Seeking to take center stage in AI’s unfolding, IBM – in combination with New York state and several technology heavies – is investing $2 billion in the IBM Research AI Hardware Center, focused on developing next generation AI silicon, networking and manufacturing that will, IBM said, deliver 1,000x AI performance efficiency improvement over the next decade.

IBM's Mukesh Khare

“Today, AI’s ever-increasing sophistication is pushing the boundaries of the industry’s existing hardware systems as users find more ways to incorporate various sources of data from the edge, internet of things, and more,” stated Mukesh Khare, VP, IBM Research Semiconductor and AI Hardware Group, in a blog announcing the project. “…Today’s systems have achieved improved AI performance by infusing machine-learning capabilities with high-bandwidth CPUs and GPUs, specialized AI accelerators and high-performance networking equipment. To maintain this trajectory, new thinking is needed to accelerate AI performance scaling to match to ever-expanding AI workload complexities.”

IBM said the center will be the nucleus of a new ecosystem of research and commercial partners collaborating with IBM researchers. Partners announced today include Samsung for manufacturing and research, Mellanox Technologies for high-performance interconnect equipment, Synopsys for software platforms, emulation and prototyping, and IP for developing high-performance silicon chips, and semiconductor equipment companies Applied Materials and Tokyo Electron.

Hosted at SUNY Polytechnic Institute, Albany, NY, in collaboration with neighboring Rensselaer Polytechnic Institute Center for Computational Innovations, IBM said the company and its partners will “advance a range of technologies from chip level devices, materials, and architecture, to the software supporting AI workloads.”

IBM roadmap for 1,000x improvement in AI compute performance efficiency.

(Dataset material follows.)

Simulation summary

Experimentally, PbS (Fm-3m) has an electron affinity of 4.6 eV (300 K). When a (001)-oriented surface of galena (PbS) (Fm-3m, No. 225) (9.0 Å film) is calculated with PBE, the E$_{vac}$ − E$_{CBM}$ is 3.51 eV. Experiment gives BN (cubic, F-43m) an electron affinity of -0.3 eV. We ran PBEsol on the (110) surface of BN (F-43m) (7.6 Å film) and found that its E$_{vac}$ − E$_{CBM}$ is 4.27 eV. When substitutional vanadium on the Mo site in a sheet of MoSe$_{2}$ (14.3% V) is calculated with r²SCAN, the E$_{vac}$ − E$_{CBM}$ is 5.38 eV. We ran PBE on a (110) film of Si$_{2}$N$_{2}$O (about 9 Å thick, with As for the outermost N) and found that its E$_{vac}$ − E$_{CBM}$ is 4.58 eV. Experiment gives BaS (cubic, Fm-3m) an electron affinity of 0.84 eV (800 K). We ran r²SCAN on the (001) surface of rock-salt BaS (Fm-3m) (19.3 Å film) and found that its E$_{vac}$ − E$_{CBM}$ is 1.98 eV. When a sheet of W$_{2}$Se$_{3}$S (Cm, No. 8) (2 layers) is calculated with PBE+D3(BJ) (remark: doubtful), the E$_{vac}$ − E$_{CBM}$ is 4.10 eV. As measured, RbCl (Fm-3m) has an electron affinity of 0.5 eV (film, photoelectric yield with synchrotron radiation). When the (001) surface of rock-salt RbCl (Fm-3m) (16.3 Å film) is calculated with PBEsol, the E$_{vac}$ − E$_{CBM}$ is 1.26 eV. We ran PBE on PbSi$_{5}$C$_{6}$(10-10) (P31m, No. 157) (4.8 Å film) and found that its E$_{vac}$ − E$_{CBM}$ is 5.24 eV. We ran LDA on In$_{3}$PAs$_{2}$(010) (Imm2, No. 44) (6.3 Å film) and found that its E$_{vac}$ − E$_{CBM}$ is 4.83 eV. When a sheet of SnPbO$_{2}$ (P4/nmm, No. 129) (5 layers) is calculated with r²SCAN+D3(BJ) (remark: doubtful), the E$_{vac}$ − E$_{CBM}$ is 2.49 eV. We ran PBEsol on YSc$_{2}$N$_{3}$(10-10) (P-3m1, No. 164) (11.3 Å film) and found that its E$_{vac}$ − E$_{CBM}$ is 3.14 eV. We ran LDA on the (11-20) surface of Al2NP (P3m1) (5.2 Å film) and found that its E$_{vac}$ − E$_{CBM}$ is 4.09 eV. We ran PBEsol on MgGeN$_{2}$(11-20) (R3m, No. 160) (9.6 Å film) and found that its E$_{vac}$ − E$_{CBM}$ is 4.15 eV. We ran r²SCAN on VNbBi$_{2}$O$_{8}$(100) (I-4m2, No. 119) (11.1 Å film) and found that its E$_{vac}$ − E$_{CBM}$ is 4.63 eV. When BiLiO$_{3}$(11-20) (R-3c, No. 167) (10.9 Å film) is calculated with HSE06@PBE, the E$_{vac}$ − E$_{CBM}$ is 7.64 eV. We ran HSE03 on a sheet of HfZrS6 and found that its E$_{vac}$ − E$_{CBM}$ is 4.66 eV. We ran r²SCAN on a sheet of W2MoTeS2Se3 (remark: doubtful) and found that its E$_{vac}$ − E$_{CBM}$ is 4.03 eV. We ran HSE06@PBE on a sheet of ZrHfP$_{2}$I$_{2}$ (remark: doubtful: the step to a band edge, which was taken from another method's bands, may not hold here) and found that its E$_{vac}$ − E$_{CBM}$ is 3.90 eV. We ran HSE06 on PdSeS(100) (Pca2$_{1}$, No. 29) (5.8 Å film) and found that its E$_{vac}$ − E$_{CBM}$ is 4.52 eV. Measurements on CsI (Pm-3m) find an electron affinity of 0.1 eV. When CsCl-type CsI(110) (13.2 Å film) is calculated with PBE+rVV10L, the E$_{vac}$ − E$_{CBM}$ is 1.71 eV. We ran vdW-DF2 on Ge$_{2}$Si(100) (I-4m2, No. 119) (4.0 Å film, hydrogen-capped) and found that its E$_{vac}$ − E$_{CBM}$ is 3.30 eV. In experiments on InN (P63mc), the electron affinity is 5.8 eV (approximate value). When InN(11-20) (3.5 Å film) is calculated with PBEsol, the E$_{vac}$ − E$_{CBM}$ is 4.45 eV. When monoclinic KO$_{3}$Cl(010) (P2$_{1}$/m, No. 11) (11.2 Å film) is calculated with PBE+D3, the E$_{vac}$ − E$_{CBM}$ is 2.04 eV. We ran LDA on a (11-20) film of AlBN$_{2}$ (about 7 Å thick ({110} on the underlying cubic axes)) and found that its E$_{vac}$ − E$_{CBM}$ is 3.21 eV. When a sheet of Ge$_{10}$SiCP$_{12}$ is calculated with SCAN, the E$_{vac}$ − E$_{CBM}$ is 4.39 eV. When ZrHfO$_{4}$(010) (P2$_{1}$/m, No. 11) (5.4 Å film) is calculated with PBE, the E$_{vac}$ − E$_{CBM}$ is 2.50 eV. As measured, MgO (rocksalt, Fm-3m) has an electron affinity of 0.85 eV (300 K). We ran PBEsol on MgO(001) (10.5 Å film) and found that its E$_{vac}$ − E$_{CBM}$ is 1.61 eV. As measured, SiO2 (amorphous) has an electron affinity of 0.9 eV (300 K, approximate). We ran RPBE on the (001) surface of stishovite (SiO2) (P42/mnm) (5.4 Å film) and found that its E$_{vac}$ − E$_{CBM}$ is 3.52 eV. We ran PBEsol+D3(BJ) on a sheet of BiNaCl$_{4}$ and found that its E$_{vac}$ − E$_{CBM}$ is 4.77 eV. In the lab, PbSe (Fm-3m) shows an electron affinity of 4.2 eV. When the (110) surface of rock-salt PbSe (Fm-3m) (8.8 Å film) is calculated with HSE06, the E$_{vac}$ − E$_{CBM}$ is 3.37 eV. When a sheet of ScGe2SbSe5 (P3m1) (1 layer) is calculated with HSE06 (remark: doubtful), the E$_{vac}$ − E$_{CBM}$ is 5.36 eV. We ran SCAN on a sheet of GaIn$_{5}$Se$_{6}$ (remark: doubtful) and found that its E$_{vac}$ − E$_{CBM}$ is 4.12 eV.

Big Blue said research at the center will focus on overcoming “current machine-learning limitations through approaches that include approximate computing through Digital AI Cores and in-memory computing through Analog AI Cores. These technologies will provide the thousand-fold increases in performance efficiency required for full realization of deep learning AI, the next major milestone in AI evolution, according to IBM.

“A key area of research and development will be systems that meet the demands of deep learning inference and training processes,” Khare said. “Such systems offer significant accuracy improvements over more general machine learning for unstructured data. Those intense processing demands will grow exponentially as algorithms become more complex in order to deliver AI systems with increased cognitive abilities.”

Khare said the research center will host R&D, emulation, prototyping, testing and simulation activities for new AI cores specially designed for training and deploying advanced AI models, including a test bed in which members can demonstrate innovations in real-world applications. Specialized wafer processing for the center will be done in Albany with some support at IBM’s Thomas J. Watson Research Center in Yorktown Heights, NY.